Monday, March 10

Stratospheric Spike in U.S. Army's Gang-Banger Training, 2003-2006

The U.S. Army's lowered recruitment standards to attract cannon fodder for the White House's secretly "fixed" war in Iraq occasions murderous blowback in California. A hushed-up 2007 FBI report offers up the latest dirty laundry on George II's dirtiest war--if we're not counting the one he ducked in Vietnam.

Consider this translation of a 9 March 2008 La Opiniona article titled "Gang Members Get Trained in the Army."

La Opinión, News Report, Claudia Núñez, Translated by Peter Micek, Posted: Mar 09, 2008

LOS ANGELES – While hundreds of Mexican soldiers are deserting the army to join drug trafficking gangs, California is facing the opposite problem: A growing number of gang members here have infiltrated the U.S. Armed Forces in order to receive military training.

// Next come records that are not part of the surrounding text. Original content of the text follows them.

formula & symmetry & case & theory & remark & result \\
\hline
NaCl-type gadolinium monoxide & - & - & DFT (PBE) & - & G 81.4 GPa; elastic modulus 202 GPa \\
HfBe2 & P63/mmc & no spin & DFT (r2SCAN) & - & volume 12.7 A^3/atom \\
hexagonal MoBeN$_{2}$ & P6$_{3}$mc, No. 186 & - & DFT (r2SCAN) & - & formation energy -0.91 eV atom⁻¹ \\
monoclinic CdTl$_{2}$F$_{4}$ & C2/m, No. 12 & - & DFT (r2SCAN) & - & computed minimum direct energy gap 3.59 eV \\
cubic TaGaRa$_{2}$O$_{6}$ & Fm$\bar{3}$m, No. 225 & - & DD-r²SCANH with spin-orbit coupling & - & computed band-gap energy 6.06 eV \\
CaSnF6 & R-3 & - & r²SCAN+U & - & net spin moment 0.00 μ_B/atom \\
BaSrI4 & P4/mmm & - & r²SCAN+rVV10 & - & volume 44.5 A^3/atom \\
rhombohedral Co$_{4}$CaO$_{5}$ & R$\bar{3}$m, No. 166 & - & r²SCAN+U & - & formation energy -1.60 eV atom⁻¹ \\
tetragonal PdRb$_{2}$F$_{5}$ & P4/mmm, No. 123 & - & hybrid DFT (HSE06) & - & formation energy -2.23 eV atom⁻¹ \\
tetragonal tantalum dioxyfluoride (TaO$_{2}$F) & P4/mmm, No. 123 & - & r²SCAN+rVV10 & - & formation energy -3.13 eV atom⁻¹ \\
trigonal Ti$_{2}$NiN$_{3}$ & P$\bar{3}$m1, No. 164 & - & r²SCAN+rVV10 & - & maximum atomic magnetic moment μ$_{max}$ 1.47 μB; volume magnetization μ$_{0M}$ 0.00 T; magnitude of the spin polarization at the Fermi level 0.0 %; energy of the lowest non-ferromagnetic order relative to the ferromagnetic state -30 meV per magnetic atom \\
glaserite-type V$_{2}$YbK$_{3}$O$_{8}$ & - & - & the free ion's multiplets & - & effective magnetic moment of the free f ion at 300 K 4.5 μB \\
Sr2BiOsO6 & C2/m & - & DFT (r2SCAN) & - & formation energy -2.03 eV atom⁻¹ \\
orthorhombic Mn$_{2}$CuPbO$_{6}$ & Cmmm, No. 65 & - & r²SCAN+U & - & net spin moment 0.50 μ_B/atom \\
orthorhombic ordered Mg$_{0.75}$Cd$_{0.25}$S & Pmn2$_{1}$, No. 31 & - & DFT (r2SCAN) & - & volume 23.3 A^3/atom \\
triclinic (C$_{4}$H$_{4}$N$_{2}$)(I$_{2}$) & P$\bar{1}$, No. 2 & - & r²SCAN+D4 & - & volume 17.0 A^3/atom \\
tetragonal Fe$_{2}$HoBaO$_{5}$ & P4/mmm, No. 123 & - & DFT (PBE) & 4f moments left out & maximum atomic magnetic moment μ$_{max}$ 3.20 μB; volume magnetization μ$_{0M}$ 0.00 T; magnitude of the spin polarization at the Fermi level 0.0 %; energy of the lowest non-ferromagnetic order relative to the ferromagnetic state -94 meV per magnetic atom \\
Ag2MnGaTe4 & I-4 & - & DFT (r2SCAN) & - & formation energy -0.31 eV atom⁻¹ \\
La3Lu4Th4 & I4/mmm & - & DFT (r2SCAN) & - & formation energy 0.05 eV atom⁻¹ \\
tetragonal RhCs$_{2}$Cl$_{4}$F$_{2}$ & I4/mmm, No. 139 & - & r²SCAN+rVV10 & - & volume 26.6 A^3/atom \\
trigonal Nb$_{2}$TaS$_{6}$ & P$\bar{3}$1m, No. 162 & - & r²SCAN+rVV10 & - & formation energy -1.19 eV atom⁻¹ \\
tetragonal NbAg$_{2}$KS$_{4}$ & I$\bar{4}$2m, No. 121 & - & HSEsol & - & formation energy -0.78 eV atom⁻¹ \\
orthorhombic MoLiF$_{4}$ & Pbcn, No. 60 & - & r²SCAN+U & - & calculated density 4.18 g/cm³ \\
cubic InHf$_{3}$ & Pm$\bar{3}$n, No. 223 & - & DFT (r2SCAN) & - & calculated density 12.47 g/cm³; cohesive energy E$_{c}$ 5.52 eV atom⁻¹; total density of states (TDOS) at E$_{F}$ 0.728 per eV per atom \\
Calculated properties

SiO2 (amorphous, ordinary density, from bond switching), reaction Si-O + NH3 → Si-NH2 + H-O of one molecule with one Si-O bond, on average for 3 bonds taken as representative by r2SCAN on r2SCAN+rVV10 geometries (remark: barely checked against measurements; the glass is a bond-switching model; probably about 0.2 eV too low, to judge by coupled cluster on molecules; at some sites the attacked bond doesn't fully break; at some sites it includes the molecule's move from another atom, where it may react more easily) -> reaction barrier measured from the molecule's most stable state beside the bond 2.08 eV
otherwise H-passivated Si(001)-2×1 surface with rebonded SB steps, reaction SiH2Cl* + H* → SiH2* + HCl(g) (elimination from an adsorbed fragment; the group's Cl leaves with the other site's H, and its Si atom bonds to that site) at two neighbouring rebonded atoms at a step's foot (Si-SiH2Cl and Si-H), 4.73 nm² simulation cell by ωB97M-V//r2SCAN+rVV10 with a CCSD(T) cluster correction (remark: not checked against measurements) -> ΔE‡ 3.15 eV, activation energy of the reverse reaction starting from the adsorbed products 1.18 eV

Compound  Symmetry  System  Functional  Remark  Result
hafnon (hafnium orthosilicate)  -  nitrogen-on-oxygen substitution, charge -1, atom: Hf with 1 N at 2.02 Å and 7 O at 2.13 to 2.33 Å, 2.0 Å from the defect  r²SCAN ΔSCF  such values missed their lab check, which had only other elements; the frozen core may make Hf's shifts 10 to 20% too large  change in hafnium 4f binding energy from its perfect-crystal value -1.09 eV; initial-state Hf 4f binding-energy shift with respect to the pristine crystal -0.97 eV; final-state contribution to the Hf 4f core-level shift relative to the perfect crystal -0.12 eV
monoclinic HfO2  P21/c  interstitial C, charge +2, atom: Hf with 7 O at 2.02 to 2.25 Å and 1 C at 2.62 Å, 2.6 Å from the defect  PBEsol ΔSCF on r²SCAN geometries  such values missed their lab check, which had only other elements; the frozen core may make Hf's shifts 10 to 20% too large  change in hafnium 4f binding energy from its perfect-crystal value 0.75 eV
DFT results

compound & space group & theory & theoretical energy band gap [eV] \\
\hline
Hf2Mo2CN3 & P4/mmm & HSE06 & 0.0 \\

Computed values

With GGA-PBEsol, we obtain for orthorhombic AuCs₂Cl (Cmcm) (biaxially strained by +2.4% in the (001) plane, cell otherwise fixed) a theoretical E_gap of 0.37 eV.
DFT results

freestanding (101)-oriented HfO2 thin film 6 cation layers thick, cut from the ferroelectric orthorhombic Pca2_1 phase, bulk P ∥ c, clean slab by one-shot HSE06 on r²SCAN+rVV10 orbitals and geometries (remark: not checked against measurements; it may have no barrier to the lower form; only metastable; the k-mesh can miss a band edge) → EA (bulk band edge, positive polar face) 0.29 eV, electron affinity of the P− face measured from the bulk EC 2.37 eV
freestanding ZrO2 membrane with (010) faces and 6 cation layers, derived from the monoclinic P21/c polymorph, NH3 adsorbed on both faces, 1 per 27 Å² on each by HSE06 on r²SCAN+rVV10 geometries (remark: not checked against measurements; sensitive to the arrangement of H; the k-mesh can miss a band edge) → average bulk-based EA of the two surfaces 2.16 eV
a free-standing (011) film of 8 cation layers cut from polar orthorhombic (Pca21) Hf0.5Zr0.5O2, polar axis c, Hf and Zr in alternate planes, with 3 × (O replaced by 2 F) on each face per 37 Å² cell by r²SCAN+rVV10 (remark: not checked against measurements; the k-mesh can miss a band edge) → EA (bulk band edge, positive polar face) 4.36 eV, electron affinity of the P− face measured from the bulk EC 5.56 eV
a free-standing (101) film of 6 cation layers cut from rutile (P42/mnm) TiO2, 2×1 cell, with 3 H2O taken up on each face per 50 Å² cell by one-shot HSE06 on r²SCAN+rVV10 orbitals and geometries (remark: not checked against measurements; sensitive to the arrangement of H; one-shot gaps come out too wide in this compound; the k-mesh can miss a band edge) → electron affinity (E_vac − bulk EC), higher-E_vac face 3.13 eV, electron affinity from the bulk CBM at the surface with the lower vacuum level 3.05 eV
a free-standing (100) film of 6 cation layers cut from cubic (fluorite, Fm-3m) CeO2, bare by r²SCAN+rVV10 (remark: not checked against measurements; the k-mesh can miss a band edge) → average bulk-based EA of the two surfaces 5.38 eV
free-standing (0001) film of 4 cation layers cut from layered hexagonal (P63/mmc) ZnO, indexed with a = 3.4 Å, b = 3.4 Å, c = 4.4 Å, no adsorbates by one-shot HSE06 on r²SCAN+rVV10 orbitals and geometries (remark: not checked against measurements; the k-mesh can miss a band edge) → average bulk-based EA of the two surfaces 3.97 eV
unsupported w-GaN(11-20) film (P6_3mc, 10 cation layers), relaxed in-plane lattice parameters, as-cut surface areas, clean surfaces by one-shot HSE06 on r²SCAN+rVV10 orbitals and geometries (remark: not checked against measurements; the k-mesh can miss a band edge) → average bulk-based EA of the two surfaces 3.48 eV
(001) slab in vacuum with 3 cation layers cleaved from bulk α-PbO2-type GeO2 (space group Pbcn), indexed with a = 4.3 Å, b = 5.3 Å, c = 4.8 Å, no adsorbates by HSE06 on r²SCAN+rVV10 geometries (remark: not checked against measurements; it may have no barrier to the lower form; only metastable; the k-mesh can miss a band edge) → average bulk-based EA of the two surfaces 4.75 eV
a free-standing (001) film of 6 cation layers cut from β (C2/m) Ga2O3, indexed on a 12.2 × 3.0 × 5.8 Å cell, 2×1 cell, with 2 NH3 taken up on each face per 37 Å² cell by r²SCAN+rVV10 (remark: not checked against measurements; sensitive to the arrangement of H; the k-mesh can miss a band edge) → electron affinity (E_vac − bulk EC), higher-E_vac face 3.59 eV, electron affinity from the bulk CBM at the surface with the lower vacuum level 3.15 eV
(001) slab in vacuum with 7 cation layers cleaved from bulk θ-Al2O3 (space group C2/m), indexed with a = 11.8 Å, b = 2.9 Å, c = 5.6 Å, no adsorbates by r²SCAN+rVV10 (remark: not checked against measurements; the k-mesh can miss a band edge) → electron affinity (E_vac − bulk EC), higher-E_vac face 4.62 eV, electron affinity from the bulk CBM at the surface with the lower vacuum level 2.85 eV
Calculated properties

[r²SCAN+rVV10 shifted to the HSE06 gap] BiBr6CuRb (space group #1): static index of refraction (electronic only) = 2.03, ε_inf = 4.10, n at 589 nm = 2.06, long-wavelength birefringence = 0.142, Δn(589 nm) = 0.416, E_onset (direct absorption, α = 1/μm) = 1.88 eV
[r²SCAN shifted to the HSE06 gap] GaO3Sc (space group #62): static index of refraction (electronic only) = 2.03, ε_inf = 4.13, n at 589 nm = 2.07, long-wavelength birefringence = 0.053, Δn(589 nm) = 0.056, Abbe number = 41
[r²SCAN+rVV10 shifted to the HSE06 gap] Rb2NaVSe4 (space group Fddd): static index of refraction (electronic only) = 2.19, ε_inf = 4.80, n at 589 nm = 2.51, long-wavelength birefringence = 0.033, Δn(589 nm) = 0.101, E_onset (direct absorption, α = 1/μm) = 2.32 eV
[r²SCAN+U shifted to the HSE06 gap] AlCoFeO4 (space group #76): static index of refraction (electronic only) = 2.06, ε_inf = 4.26, n at 589 nm = 2.17, long-wavelength birefringence = 0.007, Δn(589 nm) = 0.008, Abbe number = 11
[r²SCAN+U shifted to the HSE06 gap] AlCrO6Sc2 (space group #146): static index of refraction (electronic only) = 2.00, ε_inf = 3.99, n at 589 nm = 2.03, long-wavelength birefringence = 0.050, Δn(589 nm) = 0.053, Abbe number = 41
[r²SCAN+rVV10 shifted to the HSE06 gap] ClH4Tl (space group #12): static index of refraction (electronic only) = 1.83, ε_inf = 3.34, n at 589 nm = 1.89, long-wavelength birefringence = 0.238, Δn(589 nm) = 0.281, Abbe number = 18
[r²SCAN shifted to the HSE06 gap] InMg2N4P (space group #31): static index of refraction (electronic only) = 2.10, ε_inf = 4.41, n at 589 nm = 2.16, long-wavelength birefringence = 0.097, Δn(589 nm) = 0.117, Abbe number = 27
[r²SCAN+rVV10 shifted to the HSE06 gap] C16H12N2NiO5 (space group #2): static index of refraction (electronic only) = 1.78, ε_inf = 3.18, n at 589 nm = 1.84, long-wavelength birefringence = 0.359, Δn(589 nm) = 0.413, Abbe number = 20
[r²SCAN shifted to the HSE06 gap] PbSeO3 (space group P21/c): static index of refraction (electronic only) = 2.08, ε_inf = 4.32, n at 589 nm = 2.13, long-wavelength birefringence = 0.064, Δn(589 nm) = 0.065, Abbe number = 27; vs measured: PbSeO3 (P21/m): refractive index 2.12 (mineral optics)
[r²SCAN+rVV10 shifted to the HSE06 gap] Cl6KNaPd (space group #149): static index of refraction (electronic only) = 1.91, ε_inf = 3.64, n at 589 nm = 2.04, long-wavelength birefringence = 0.015, Δn(589 nm) = 0.027, Abbe number = 7.2
[r²SCAN+rVV10 shifted to the HSE06 gap] NbPoRb3Se3 (space group #160): static index of refraction (electronic only) = 2.25, ε_inf = 5.08, n at 589 nm = 2.55, long-wavelength birefringence = 0.030, Δn(589 nm) = 0.106, E_onset (direct absorption, α = 1/μm) = 2.44 eV
[r²SCAN shifted to the HSE06 gap] Rb3BaMg2F9 (space group P-3m1): static index of refraction (electronic only) = 1.45, ε_inf = 2.10, n at 589 nm = 1.46, long-wavelength birefringence = 0.010, Δn(589 nm) = 0.011, Abbe number = 100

Simulation summary

Calculations on a nanosheet of SnSSe (+1.2% biaxial strain in its plane) with DFT-PBEsol (remark: without LO-TO splitting) yield an ω<sub>max</sub>(Γ) of 318 cm-1. Calculations on trigonal Cd<sub>3</sub>ZnS<sub>4</sub> in P3m1 with rev-vdW-DF2 (remark: without LO-TO splitting) yield an ω<sub>max</sub>(Γ) of 315 cm-1. Calculations on rhombohedral NaBiZr<sub>2</sub>O<sub>6</sub> in R3 with DFT-r2SCAN (remark: without LO-TO splitting) yield an ω<sub>max</sub>(Γ) of 775 cm-1. With SevenNet-l3i5 (machine-learned potential), we obtain for a sheet of InSbSe3 (on the lattice of BiSbSe3) (remark: without LO-TO splitting) an ω<sub>max</sub>(Γ) of 197 cm-1. With rigid-ion Morse (force field), we obtain for hexagonal MgZnO<sub>2</sub> in P-6m2 (-0.8% uniaxial strain along [0001]) (remark: without LO-TO splitting) an ω<sub>max</sub>(Γ) of 645 cm-1. Calculations on La2YTiO6 in P3m1 with SevenNet-l3i5 (machine-learned potential) (remark: without LO-TO splitting) yield an ω<sub>max</sub>(Γ) of 513 cm-1. With SevenNet-l3i5 (machine-learned potential), we obtain for tetragonal Cu<sub>2</sub>Mn<sub>2</sub>AsP in P4mm (remark: not the ground state; without LO-TO splitting) an ω<sub>max</sub>(Γ) of 347 cm-1. With MACE-MPA-0 (machine-learned potential), we obtain for a nanosheet of WMoSe<sub>4</sub> (+2% biaxial strain in its plane) (remark: without LO-TO splitting) an ω<sub>max</sub>(Γ) of 310 cm-1.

The numbers speak for themselves: In 2003 there were just 16 incidents of gang members in the U.S. Armed Forces, while in 2006 the total was 10,309, according to the study, "Gang-Related Activity in the U.S. Armed Forces Increasing," released in 2007 by the Federal Bureau of Investigation (FBI). Twenty-two official entities, including the Los Angeles Police Department, participated in the report.

This study, classified as sensitive and meant for use by official agencies, reveals the presence of street gangs like the Mexican Mafia (EME), the Mara Salvatrucha, Hells Angels, The 18th Street Gang, the Norteños, the Sureños, as well as various supremacist groups on military bases.

Two years before this report came to the light, the Ceres Police Department, in northern California, already knew its fatal results.

Howard Stevenson, sergeant of the force, was killed by Andrés Ray, a Marine who went AWOL from Camp Pendleton and who police say was a longtime member of the Norteños.

According to a report by the Ceres Police, Raya shot the sergeant five times in cold blood, with two shots to the head. Three other officials were injured in the incident and the gang member lost his life.

As a result of the bloodshed, local Police Chief Art De Werk told his staff to treat the anti-gang fight as an exercise in military strategy.

"Gang members are using the techniques and skills learned in the Army to commit crimes, and there is no doubt about that. The worrisome thing is that they endanger not only officials but all of society," says Gregory Lee, former supervisor of the national Drug Enforcement Agency (DEA) and private consultant in Los Angeles.... read more
Under increased pressure from the Department of Defense to meet its quota for the White House's "bogus" war on terrorism still waged in Iraq, the Army topped its 2006 recruitment goal by "lowering standards," although the Associated Press news service added this line: "...but high school diploma still required."

Really, AP; you should have that amnesia checked out. What about the CBS story you conveniently overlooked? You know, the one about the enterprising Colorado high school senior who ferreted out what appeared to be a high school diploma mill from where his army recruit told him to create on like the White House's war in Iraq?

In 2005, Denver high school journalism and honors student David McSwane wanted to see just how low the army would go to recruit the seventeen-year-old senior; so he presented himself as a dropout and after an initial office visit, McSwane recorded a subsequent phone call with the recruiter.
So he showed up at a Golden Colorado recruiting office saying he was a dropout.

No problem, the recruiter said — and told McSwane in a phone call he recorded — to create a fake diploma from a non-existent school.

"It can be like Faith Hill Baptist School or something — whatever you choose," the recruiter said.

So McSwane went on-line, got a phony grade transcript and a diploma with the name of the school the recruiter suggested and turned it in.

"I was shocked. I'm sitting there looking at a poster that says 'Integrity, Honor, Respect,' and he is telling me to lie," McSwane said.
Could the Army's 10,309 gang-bangers in 2006 all be high school grads, ya think? Or were a majority coached like McSwane by pressured recruiters to fabricate one of those special "diplomas"?

But, hey; they would have been industrious enough to go on-line, locate the desired document and print it. I was told seniors enrolled in my high school's Computer Basics 101 class accomplishing that series of tasks earned an A+ for the day.